* What to do:
Pull every line containing "field" from the listing.

========

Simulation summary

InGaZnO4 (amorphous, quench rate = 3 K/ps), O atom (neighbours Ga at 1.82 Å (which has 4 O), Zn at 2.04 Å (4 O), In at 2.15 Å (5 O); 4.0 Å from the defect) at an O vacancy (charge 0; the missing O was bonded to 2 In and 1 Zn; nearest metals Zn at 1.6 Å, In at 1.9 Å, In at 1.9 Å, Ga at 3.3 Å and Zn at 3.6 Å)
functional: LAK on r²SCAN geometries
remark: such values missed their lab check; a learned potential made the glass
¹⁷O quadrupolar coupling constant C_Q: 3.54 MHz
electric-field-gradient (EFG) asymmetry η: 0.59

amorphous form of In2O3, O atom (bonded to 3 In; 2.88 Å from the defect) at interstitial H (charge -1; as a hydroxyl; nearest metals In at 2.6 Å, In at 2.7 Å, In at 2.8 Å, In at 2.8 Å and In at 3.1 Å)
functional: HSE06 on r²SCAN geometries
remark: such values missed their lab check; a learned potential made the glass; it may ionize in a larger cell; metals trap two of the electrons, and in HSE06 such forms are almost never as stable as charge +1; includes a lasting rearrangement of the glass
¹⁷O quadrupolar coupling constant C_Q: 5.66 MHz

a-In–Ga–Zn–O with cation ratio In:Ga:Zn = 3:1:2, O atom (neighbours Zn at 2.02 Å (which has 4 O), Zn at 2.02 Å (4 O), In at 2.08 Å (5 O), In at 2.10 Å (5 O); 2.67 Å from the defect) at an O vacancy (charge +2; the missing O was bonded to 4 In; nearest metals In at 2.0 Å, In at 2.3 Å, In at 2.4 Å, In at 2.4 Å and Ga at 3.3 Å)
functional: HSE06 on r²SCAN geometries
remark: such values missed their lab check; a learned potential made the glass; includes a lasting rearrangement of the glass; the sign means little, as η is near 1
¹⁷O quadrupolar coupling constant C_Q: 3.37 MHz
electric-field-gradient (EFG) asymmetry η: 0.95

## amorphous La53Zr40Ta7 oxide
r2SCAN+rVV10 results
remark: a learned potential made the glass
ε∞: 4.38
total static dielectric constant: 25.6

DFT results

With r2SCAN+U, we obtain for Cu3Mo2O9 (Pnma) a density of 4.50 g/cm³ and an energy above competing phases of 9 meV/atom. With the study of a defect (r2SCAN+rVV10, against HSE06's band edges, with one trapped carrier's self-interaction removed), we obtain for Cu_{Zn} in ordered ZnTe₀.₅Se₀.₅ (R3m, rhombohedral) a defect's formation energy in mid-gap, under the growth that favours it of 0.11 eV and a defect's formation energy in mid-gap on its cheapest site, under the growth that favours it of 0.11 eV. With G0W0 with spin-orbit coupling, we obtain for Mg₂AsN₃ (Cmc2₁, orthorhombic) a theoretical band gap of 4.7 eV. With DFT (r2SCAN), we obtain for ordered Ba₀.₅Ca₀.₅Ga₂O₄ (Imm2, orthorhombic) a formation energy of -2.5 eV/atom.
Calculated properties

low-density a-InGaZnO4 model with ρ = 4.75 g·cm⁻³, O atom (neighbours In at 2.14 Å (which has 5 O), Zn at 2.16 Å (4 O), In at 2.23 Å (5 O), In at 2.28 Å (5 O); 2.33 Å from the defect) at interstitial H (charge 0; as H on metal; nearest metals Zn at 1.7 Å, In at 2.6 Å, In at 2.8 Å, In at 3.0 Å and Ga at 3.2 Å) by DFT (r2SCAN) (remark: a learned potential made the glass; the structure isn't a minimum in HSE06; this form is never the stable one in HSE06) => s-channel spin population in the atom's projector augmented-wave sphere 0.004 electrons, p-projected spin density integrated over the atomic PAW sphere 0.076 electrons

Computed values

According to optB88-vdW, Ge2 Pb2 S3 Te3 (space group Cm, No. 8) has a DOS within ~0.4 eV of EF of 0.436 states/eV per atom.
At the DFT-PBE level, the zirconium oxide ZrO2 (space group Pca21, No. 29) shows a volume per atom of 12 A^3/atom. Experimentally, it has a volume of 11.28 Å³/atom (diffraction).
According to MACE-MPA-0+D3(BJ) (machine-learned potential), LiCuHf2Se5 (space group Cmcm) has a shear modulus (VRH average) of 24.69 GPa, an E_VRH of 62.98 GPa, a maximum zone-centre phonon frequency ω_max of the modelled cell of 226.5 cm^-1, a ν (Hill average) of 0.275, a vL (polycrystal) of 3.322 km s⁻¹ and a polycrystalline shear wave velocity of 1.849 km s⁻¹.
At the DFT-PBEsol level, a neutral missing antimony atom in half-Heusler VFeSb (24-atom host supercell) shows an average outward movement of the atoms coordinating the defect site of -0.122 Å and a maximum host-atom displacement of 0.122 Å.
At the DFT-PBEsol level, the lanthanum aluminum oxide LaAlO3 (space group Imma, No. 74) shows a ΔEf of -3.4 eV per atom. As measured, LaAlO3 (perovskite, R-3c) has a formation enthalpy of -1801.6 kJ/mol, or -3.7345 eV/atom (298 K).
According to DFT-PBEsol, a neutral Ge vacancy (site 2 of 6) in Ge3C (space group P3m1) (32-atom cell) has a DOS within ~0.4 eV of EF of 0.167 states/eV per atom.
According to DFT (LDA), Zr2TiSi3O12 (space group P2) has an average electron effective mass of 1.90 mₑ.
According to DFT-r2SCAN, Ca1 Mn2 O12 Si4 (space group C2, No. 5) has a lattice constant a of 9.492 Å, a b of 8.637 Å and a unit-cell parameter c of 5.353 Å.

========

* Task answer:
electric-field-gradient (EFG) asymmetry η: 0.59
electric-field-gradient (EFG) asymmetry η: 0.95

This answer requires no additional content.